I'll keep this issue updated with my progress, when the PR is available if you're up to the task, I would very much like you to test it out, see if we have a working solution for your problem!

Thanks again for opening this and letting us know of the issue

cevich commented 1 year ago

Sure I'll gladly help test since it means moving off of a horrible manual hack/workaround-process I put in place. I've got a pile of warm, sharp, scalpels ready to slice my workaround out :rofl:

anish commented 1 year ago

@lbajolet-hashicorp I'm happy to take a look at this if you're busy . We implemented a temporary work around to do a snapshot import using terraform but have been working on arm support in packer as a long term fix

https://github.com/hashicorp/packer-plugin-qemu/pull/118 https://github.com/hashicorp/packer-plugin-googlecompute/pull/147

FenderDOOD commented 3 months ago

I think I figured this out.... Previously if you did not include the 'platform' parameter in your JSON file, the value 'linux' was assumed. That seems to no longer be the default behavior.
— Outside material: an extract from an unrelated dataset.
amorphous Si64Ta20Ga16 oxide was studied in ML-r2SCAN+rVV10 (remark: a learned potential made the glass), where its formation energy equals -2.82 eV/atom. La8NiGa2(001) surface (C2/m, no. 12) was studied in ML-r2SCAN meta-GGA, where its adsorption energy of OOH by r2SCAN equals 1.23 eV. Within ML-DFT (PBEsol), ZrNi5(001) surface (P-1, no. 2) is found to have a work function of 4.83 eV. Within ML-r2SCAN+rVV10, PdGaS2(101) surface (I-42d, no. 122) is found to have a surface energy of 0.62 J/m². Al2O3-B2O3-TiO2 glass (molar ratio 51.3:22.6:26.1) was studied in ML-r2SCAN+rVV10 (remark: a learned potential made the glass), where its density equals 3.00 g/cm³. Within ML-HSE06 hybrid DFT, Rb2Ti(BO3)2 (R-3m, no. 166) is found to have a predicted band gap of 3.59 eV. Within ML-r2SCAN meta-GGA, Cr3FeRh4 (P1, no. 1) is found to have a plasma frequency of 2.84 eV. Within ML-HSE06 hybrid DFT, sodium erbium fluoride (NaErF4) (P3, no. 143) (remark: 4f levels left out) is found to have a predicted band gap of 9.84 eV. the Zn(0001)/AlP(100) interface was studied in ML-r2SCAN+rVV10 (remark: this method failed a lab check), where its work of separation equals 1.33 J/m². Pnma Co2Si(001) on Fm-3m MgO(100), fit 2 was studied in ML-r2SCAN+rVV10 with HSE06 band edges (remark: this method failed a lab check), where its electron barrier equals 3.58 eV. The (001) surface of Ra3InN3 (Cmcm) (from the bulk band edges) was studied in ML-r2SCAN meta-GGA, where its ionization potential equals 2.46 eV. Within an ML model of a learned potential, Sb45Se27Si16As12 glass is found to have a density of 4.88 g/cm³. Within ML-HSEsol, BaCd16Zn7Se16S8 (Pm, no. 6) is found to have an energy of formation of -0.83 eV per atom. Within ML-HSE06 hybrid DFT, the point defect Br(Se) in MgSe2 (Pa-3, no. 205) (remark: further charges may be stable) is found to have a transition level above valence band (+1/0) of 0.58 eV. BiGa3O6 (P2221, no. 17) was studied in ML-r2SCAN meta-GGA, where its predicted band gap equals 3.50 eV. Within ML-r2SCAN meta-GGA, AlN(000-1) with an YSe overlayer is found to have an interface energy of 1.26 J/m². Within ML-HSE06 + spin-orbit coupling, the In0.125Al0.875As0.3125P0.6875/Mg0.875Cd0.125S heterojunction (substrate: GaAs(110)) (remark: this method failed a lab check) is found to have an electron barrier from the first layer into the second of 0.16 eV. The point defect V(In) in AgInAsO5 (C2/m, no. 12) was studied in ML-HSE06 hybrid DFT (remark: further charges may be stable), where its transition level above valence band (+1/0) equals 0.68 eV. The (201) surface of Sr3Co2IrO9 (C2) was studied in ML-r2SCAN+U+rVV10, where its ionization potential equals 4.78 eV. Within ML-PBEsol + spin-orbit coupling, CuGeBiMoRh (R-3m) is found to have a resistivity at 300 K of 38.3 μΩ cm. Within ML-r2SCAN meta-GGA, CsAlAsPdAu (P-4m2, no. 115) is found to have a bulk modulus of 39.8 GPa. Within ML-r2SCAN with HSE06 band edges, ZnO(000-1) with a CoSi2 overlayer (remark: this method failed a lab check) is found to have an electron barrier of -0.02 eV. Within ML-r2SCAN+rVV10 with HSE06 band edges, Pd(111) on ZnTiO3(0001) (ilmenite structure) is found to have an electron barrier of 2.63 eV. Within ML-r2SCAN with HSE06 band edges, Mn on Si's site in MgSiAs2 (I-42d) (in the growth that favours it most) (remark: further charges may be stable) is found to have a formation energy with Fermi level in mid gap of 1.17 eV.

In your amazon inport block make sure you include a line that says: "platform": "linux",

  ...cut...
  "post-processors": [
    [
      {
        "type": "artifice",
        "keep_input_artifact": false,
        "files": [
          "{{user `TEMPDIR`}}/{{build_name}}.{{user `IMAGE_IMPORT_FORMAT`}}"
        ]
      },
      {
        "type": "amazon-import",
        "region": "SOMEWHERE",
        "s3_bucket_name": "IMPORT-BUCKET-NAME",
        "ami_users": [
          "1234567890"
        ],
        "ami_name": "{{build_name}}-{{user `IMG_SFX`}}",
        "boot_mode": "uefi",
        "format": "{{user `IMAGE_IMPORT_FORMAT`}}",
        "keep_input_artifact": false,
        "platform": "linux",
        "tags": {
          "Name": "{{build_name}}-{{user `IMG_SFX`}}",
          "arch": "x86_64",
          "release": "fedora-{{user `FEDORA_RELEASE`}}"
        }
      },
  ...cut...

Or "platform": "windows" if that is the case,

Hope that helps.

cevich commented 3 months ago

I think I figured this out.... Previously if you did not include the 'platform' parameter ... Or "platform": "windows" if that is the case,

Hope that helps.

Oh! This is really fantastic news and will (hopefully) let me simplify a complex workaround. I'll give your suggestion a try and close this if it fixes it.